Kanye kept a blog at the time that I loved (remember those? A person’s own internet space before Twitter). On it he’d post pictures of expensive shoes, art installations and the models he especially liked. It bottled the interest in high-end fashion and consumer culture that has ran through his music since year dot. By Graduation, those gap jeans had been tossed out permanently. The Louis Vuitton Don was free to pop champagne on a plane while bragging about his Dior Homme threads. Financial privilege is a long-standing rap motif, but Kanye added a high-end, high-art sheen.
Yet the album plays like the full realisation of the discomfort West felt on ‘Diamonds of Sierra Leone’ as he struggles to make peace with his love of nice things. On ‘Good Morning’ he defines himself by the clothes he wears (“I’m like the fly Malcolm X, buy any jeans necessary”), while on ‘Can’t Tell Me Nothing’ he calls himself out for his own materialism (“I had a dream I could buy my way to heaven/When I awoke, I spent that on a necklace”). Evidence of the root of his thorny relationship with designerwear is found on ‘Champion’, when he recalls the work put in by his father to re-up his wardrobe before each school year started. Ye feels damned if he does and damned if he doesn’t – the natural end-point of the conversation would come on Yeezus masterpiece ‘New Slaves’.

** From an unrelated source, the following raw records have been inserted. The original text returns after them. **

Estimates, from a fitted model

CaCo0.92Al0.1536In0.0064Si1.92O6 is characterized by a room-temperature ML-estimated relative permittivity of 8.1.

We note that KTa0.7Nb0.3O3 has an ML-estimated linear thermal expansion coefficient of 5.3 ppm/K.

material=La₂S₂O, property=ML-estimated enthalpy of formation ΔH_f, value=-3.01 eV atom⁻¹

TiC₀.₈₁₉N₀.₀₉₁ datasheet
ML-estimated bulk modulus (typ.): 190 GPa

Ba3Ga2Si3O12 is characterized by an ML-estimated modulus of rigidity of 47 gigapascals.

Key facts about C2/c La₂SCl₄
• ML-estimated T_m: 990 kelvin

Ba3InIS4 datasheet
ML-estimated band gap energy (typ.): 2.90 eV

Students should remember that HoB₆ has an ML-estimated bulk modulus K of 177 gigapascals.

cubic Cu$_3$Au(111) on a cubic MgSe(100) substrate by ML-r²SCAN+rVV10 (remark: this method failed a lab check) → work of interfacial separation 0.91 J/m2
Al$_{10}$Cu$_7$MgTi$_4$ (P4/mmm, no. 123) by ML-r2SCAN meta-GGA → formation energy from the elements -0.34 eV per atom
Learned estimates of DFT results for real and hypothetical materials (not calculations)

| crystal | symmetry | theory | electron effective mass [m_e] |
|---|---|---|---|
| Zn₃Ge₂Se₄S₃ | P4̄m2, No. 115 | ML-r2SCAN meta-GGA | 0.208 |
| AgVF5 | C2/c | ML-r²SCAN+U | 9.7 |
| SnAl₂MgSe₆ | R3, No. 146 | ML-r2SCAN meta-GGA | 0.33 |
| Cs5TlCl6 | C2/m | ML-r²SCAN+rVV10 | 1.15 |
Compound  Symmetry  Functional  Phonon-limited resistivity at 300 K [μΩ cm]
YbSc5PS6  I4/m  ML-r²SCAN  32.9
orthorhombic YIr  Fmm2, no. 42  ML-r²SCAN  28.4
trigonal Cs₇Ag₄  P3, no. 143  ML-r²SCAN  79
YZrPd6  P4/mmm  ML-r²SCAN  8.5
cubic Hf₂NbCr₈B₃  Im3̄m, no. 229  ML-r²SCAN  65
tetragonal AgAu₄  I4/m, no. 87  ML-PBEsol  3.19
tetragonal CaAu₂  I4/mmm, no. 139  ML-PBEsol + spin-orbit coupling  10.8
tetragonal GaNi₄B₄  P4₂/nmc, no. 137  ML-r²SCAN  33.0
monoclinic ZnSn₇TeP₇Pd₄  P2₁/m, no. 11  ML-r²SCAN  69
tetragonal Mn₃Ag₅  I4/mmm, no. 139  ML-PBEsol  9.0
tetragonal ZrNi₃  I4/mmm, no. 139  ML-PBEsol + spin-orbit coupling  14.5
orthorhombic Ba₂PtCuZn₆  Immm, no. 71  ML-r²SCAN  50
cubic PMn₂  Fd3̄m, no. 227  ML-r²SCAN  74
orthorhombic Y₃SiSe₂  Immm, no. 71  ML-PBEsol  18.3
trigonal CuNiSb₃Se₆  P3̄m1, no. 164  ML-r²SCAN  143
Hf2FeB2  P4/mbm  ML-PBEsol  33.2
hexagonal Nb₂In₂C  P6₃/mmc, no. 194  ML-r²SCAN  19.9
tetragonal Co₂Be₂Si  I4/mmm, no. 139  ML-r²SCAN  9.2
CuAlTe  Pmn21  ML-PBEsol  34.6
monoclinic Ti₈GaC₄  C2/m, no. 12  ML-r²SCAN  67
cubic Tm₂Ti₇Co₆Ni₄Bi₂  Fm3̄m, no. 225  ML-r²SCAN  96
MoSi2-type HfPd₂  -  ML-r²SCAN  13.9
orthorhombic YMg₂Ga₄  Immm, no. 71  ML-r²SCAN  22.4
orthorhombic Ba₃Zn₂Sn₂  Immm, no. 71  ML-PBEsol + spin-orbit coupling  136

This friction is there because Kanye West is a human being. He’s never been one to throw X-Pro filters on his lyrics, whether it be on brash declarations of strength (‘Barry Bonds’, ‘Stronger’) or late-night confessionals (‘Everything I Am’, ‘Can’t Tell Me Nothing’). On ‘Big Brother’ he details his life-long admiration for Jay Z and hints at the post-College Dropout tension between the two. It’s a stark divulgence that refreshingly inverts the usual posturing of rap’s male-dominated cliques.
So why is Graduation West’s weakest album? Not a bad album, of course – it’s a still a classic. It’s just less classic than the other classics in his 24-carat canon. Ye’s ability to mine the perfect guest spot is certainly missed. Chris Martin is just not a singer who should be on a West track, while peak-era Lil Wayne drops a bafflingly weak verse on ‘Barry Bonds’. And there’s an unease that hangs over some of the softer singles (‘Homecoming’, ‘Good Life’) that for the only time in his career, Kanye was second-guessing his instincts in order to chase radio play. He would eventually walk the tightrope between commercial potential and artistic achievement in an unbroken straight line with My Beautiful Dark Twisted Fantasy, but he couldn’t have done it without standing on his own shoulders.

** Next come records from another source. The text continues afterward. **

Estimates, from a fitted model

# ML-estimated fundamental band gap [eV]; ML-estimated modulus of compression [GPa]; ML-estimated Debye temperature Θ_D [K]; ML-estimated maximum zone-centre phonon frequency [cm^-1]; ML-estimated shear modulus [gigapascals]
MgCd2Te3 = 2.16 39.5 165 250 13
Nb$_{3}$FeIrO$_{11}$ = 1.37 212 472 880 76
HSn2N3 = 2.03 113 428 1800 67
In$_{2}$H$_{5}$C$_{3}$Cl$_{2}$F$_{9}$ = 5.12 11.6 184 2500 5.6
Ba$_{2}$AsP$_{0.1}$Sb$_{0.9}$Se$_{5}$ = 1.38 30.7 184 320 16
Pnma Sr$_{3}$AlClO$_{4}$ = 5.79 81 391 770 46
SnTe0.87Se0.05S0.05I0.03 = 0.35 35.6 186 120 19
LaMg$_{3}$Cd$_{3}$Ge$_{3}$P$_{9}$ = 1.49 66 323 400 33
Pnma Na$_{2}$Gd$_{2}$As$_{2}$Se$_{9}$ = 1.58 30.9 194 280 14
AsPd$_{6}$S$_{5}$Cl = 1.15 94 235 440 26
Gd0.9Y0.1ScO3 = 5.87 177 524 670 90
NaHgPSe$_{4}$ = 2.33 23.8 154 440 10
Ca$_{0.98}$Ni$_{0.02}$Cu$_{3}$Ti$_{4}$O$_{12}$ = 1.60 214 636 760 110
Bi4Ge3Te12 = 0.15 36.4 159 180 18
Li3Tl2Ga9Te18 = 1.28 27.1 174 330 14
GaCoBO$_{4}$ = 3.61 183 625 1200 90
KRhBr$_{3}$ = 1.59 19.5 145 240 7.9
P6$_{3}$mc Cd$_{0.05}$Zn$_{0.95}$O = 3.07 138 413 570 42
CsLaSiTe$_{4}$ = 1.89 16.0 131 350 9
Tb$_{2}$Si$_{2}$O$_{6.58}$S$_{0.42}$ = 5.26 146 474 1100 62
As$_{2}$Rh$_{0.9}$Zn$_{0.1}$ = 0.86 149 377 310 77
Ga$_{0.08}$In$_{0.92}$P = 1.46 69 310 340 34
P-43m LiAg$_{3}$TiS$_{4}$ = 2.08 40.6 211 440 13
RbTa$_{3}$Bi$_{4}$O$_{14}$ = 3.47 93 318 880 57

There was also the tiff with 50, which, as Graduation engineer James Auwarter told me last year, put restrictions on West as he rushed to finish the record in time for the chart battle. “I think he regretted being under the gun,” said Auwarter. “It was the first time there was a force telling him when to stop.”
There’s no need to dwell too much on what happened next. All we need to know about the traumas in West’s personal life — and that award show moment – have been laid out on the daring, retro-futuristic synthpop of 808s & Heartbreak. But if the Swift humbling seemed like an almighty fall, it’s because of the great heights Graduation’s first-class shuttle blast launched Kanye towards. His head was in the clouds, shooting stars reflected in his eyes. This was DeLorean music with West behind the wheel, Pastelle jacket on his back, taking his sound to a strange new future no-one had dared imagine.